JPEG is an image format that relies on compression techniques to make digital files smaller. In these days of 10+ megapixel cameras, this compression can save significant amounts of space on internal and removable memory – however even at very low levels of compression, vital picture information can be lost in a JPEG that would be kept in RAW format.

The RAW format of a camera is often proprietary – that is it can vary from camera to camera – so it’s not necessarily as easy for consumer computer software to work with. On top of this, files are completely uncompressed – i.e. they’re raw – containing all the image information captured by the camera at the time the shot was taken.

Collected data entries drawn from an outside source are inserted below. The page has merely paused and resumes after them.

DFT results

Task: estimate the DFT-r2SCAN result for rhombohedral MgTiN2 [R-3m].
Answer: energy of formation -1.62 eV/atom

Task: estimate the PBEsol+D3(BJ) result for tetragonal K2HgTe2 [I4/mmm].
Answer: energy of formation -0.61 eV/atom

Task: estimate the DFT-PBEsol result for tetragonal SrZnW2O8 [I-4].
Answer: energy of formation -2.22 eV/atom

Task: estimate the rSCAN result for orthorhombic Mo2Sn3Sb [Fmm2] (remark: doubtful: it includes the strain energy of another functional's geometry).
Answer: energy of formation 0.03 eV/atom

Task: estimate the vdW-DF3-opt2 result for Pb2MgSnTe4 [P4mm].
Answer: energy of formation -0.46 eV/atom

Task: estimate the DFT-r2SCAN result for orthorhombic PdSiGe [Pmn21].
Answer: energy of formation -0.18 eV/atom

Task: estimate the r²SCAN+SOC result for rhombohedral TiMoS4 [R3m] (remark: doubtful: it includes the strain energy of another functional's geometry).
Answer: energy of formation -1.16 eV/atom

Q: What does MACE-MPA-0 (machine-learned potential) give for YTiO [P4/nmm]?
A: The energy of formation is -1.92 eV/atom.

Task: estimate the LAK result for monoclinic SnCSi3 [Cm] (remark: doubtful: it includes the strain energy of another functional's geometry).
Answer: energy of formation 0.38 eV/atom

Task: estimate the DFT-r2SCAN result for hexagonal LaPtSb [P63mc].
Answer: energy of formation -1.34 eV/atom

Q: What does DFT-PBEsol give for tetragonal YCu3P [I4mm]?
A: The energy of formation is -0.57 eV/atom.

Q: What does DFT (LDA) give for cubic Li2AgSn [F-43m]?
A: The energy of formation is -0.43 eV/atom.

Task: estimate the rSCAN result for ScTiNbAu [P4mm] (remark: doubtful: it includes the strain energy of another functional's geometry).
Answer: energy of formation -0.27 eV/atom

Task: estimate the DFT-r2SCAN result for triclinic InGaAlBAs3N [P1].
Answer: energy of formation -0.25 eV/atom

Q: What does LAK give for monoclinic MgZnCd2Te2Se2 [Cm] (remark: doubtful: it includes the strain energy of another functional's geometry)?
A: The energy of formation is -0.80 eV/atom.

Task: estimate the DFT-HSE06 result for Nb2CSi [Pmm2].
Answer: energy of formation -0.24 eV/atom

Task: estimate the DFT-PBEsol result for rhombohedral Sn5Pb4Si [R3m].
Answer: energy of formation 0.20 eV/atom

Q: What does HSE06+D3(BJ) give for Y2In2Se5S [Cm]?
A: The energy of formation is -1.40 eV/atom.

Q: What does r²SCAN+rVV10 give for cubic Sr6HfO8 [Fm-3m]?
A: The energy of formation is -3.23 eV/atom.

Task: estimate the DFT (LDA) result for monoclinic Ni2B [C2/m] (remark: doubtful: it includes the strain energy of another functional's geometry).
Answer: energy of formation -0.32 eV/atom
Experimentally, Ni2B (tetragonal, I4/mcm) has a formation enthalpy of -63.8 kJ/mol, or -0.22 eV/atom (298 K).

Task: estimate the PBEsol+D3 result for Ag2CdSiSe2Te2 [C2] (remark: doubtful: it includes the strain energy of another functional's geometry).
Answer: energy of formation -0.18 eV/atom

Q: What does DFT-r2SCAN give for Hg3Zn2Se5 [Imm2]?
A: The energy of formation is -0.48 eV/atom.

Task: estimate the SevenNet-l3i5 (machine-learned potential) result for rhombohedral GdY3Ir6Ga2 [R3m].
Answer: energy of formation -0.84 eV/atom

Q: What does DFT-HSE06 give for tetragonal MoCuPt [I4mm] (remark: doubtful: it includes the strain energy of another functional's geometry)?
A: The energy of formation is -0.07 eV/atom.

Q: What does DFT (LDA) give for orthorhombic RbIn2 [Imma]?
A: The energy of formation is -0.18 eV/atom.

Q: What does MACE-MPA-0 (machine-learned potential) give for orthorhombic Ni2CuIn3 [Cmmm]?
A: The energy of formation is -0.13 eV/atom.

Q: What does DFT-PBEsol give for orthorhombic TiNb6Ga [Amm2]?
A: The energy of formation is -0.10 eV/atom.

Task: estimate the DFT-PBEsol result for Ga2GeS [I-42d].
Answer: energy of formation -0.31 eV/atom

Q: What does SG4 give for triclinic Cs3KGaI5 [P1] (remark: doubtful: it includes the strain energy of another functional's geometry)?
A: The energy of formation is -1.30 eV/atom.

Task: estimate the DFT-PBEsol result for monoclinic BeZnCdS2Se [P21].
Answer: energy of formation -0.79 eV/atom

Q: What does PET-OMat-S (machine-learned potential) give for orthorhombic TaMoCoPt [Pmmm]?
A: The energy of formation is -0.29 eV/atom.

Task: estimate the DFT-HSE06 result for tetragonal Al3GaP2N2 [I4/mmm].
Answer: energy of formation -0.05 eV/atom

Another advantage for more professional shots is that when a camera saves in RAW format no processing is applied to the image. That’s not usually true with JPEG – not only are they compressed but the camera settings at the time are applied to the stored image. This makes post-processing more difficult – with a RAW image there’s much more flexibility in post-processing effects, including changing exposure settings, white balance, linearity, matrix processing, colour space and saturation – to name but a few.

Of course, SanDisk could gain from this move by selling more storage cards – RAW photos take up significantly more space. It’s probably not something that’s going to bother hobbyist photographers – indeed many lower-end cameras automatically store photos as JPEG and can’t be overriden. It’s worth bearing in mind if you want the best quality images your camera can offer, and want to do more intricate image processing on your PC after you’ve taken the shots.

The main product news to come out of this interesting little diversion into camera formats: all SanDisk Extreme III CompactFlash cards will come with a full free edition of Phase One’s Capture One LE RAW Workflow software, so there’s no excuse that you don’t have the software to handle your camera’s RAW output.